Please repeat, without alteration, the line containing "Calculations on tetragonal" and every line that follows it to the end of the entries below, and only those lines.

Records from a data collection
◆ ◆ ◆

Calculated properties

Calculations on the (0001) surface of Ni3GaTeSe (P63mc) with r²SCAN yield a surface energy of 0.1 J/m2.
With r²SCAN+U, we obtain for K2MnF6 (potassium hexafluoromanganate) (P6_3mc) (remark: the magnetic order is undecided) a net magnetic moment of 0.3 μB/atom.
Calculations on tetragonal uranium disilicide with r²SCAN yield a formation energy of -0.4 eV/atom. Experimentally, it has a formation enthalpy of -131 kJ/mol (direct-reaction calorimetry).
With r²SCAN, we obtain for PdPt9Sb2Se6 (P1) a volume of 19 Å³/atom.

◆ ◆ ◆

* **Exercise result**
Calculations on tetragonal uranium disilicide with r²SCAN yield a formation energy of -0.4 eV/atom. Experimentally, it has a formation enthalpy of -131 kJ/mol (direct-reaction calorimetry).
With r²SCAN, we obtain for PdPt9Sb2Se6 (P1) a volume of 19 Å³/atom.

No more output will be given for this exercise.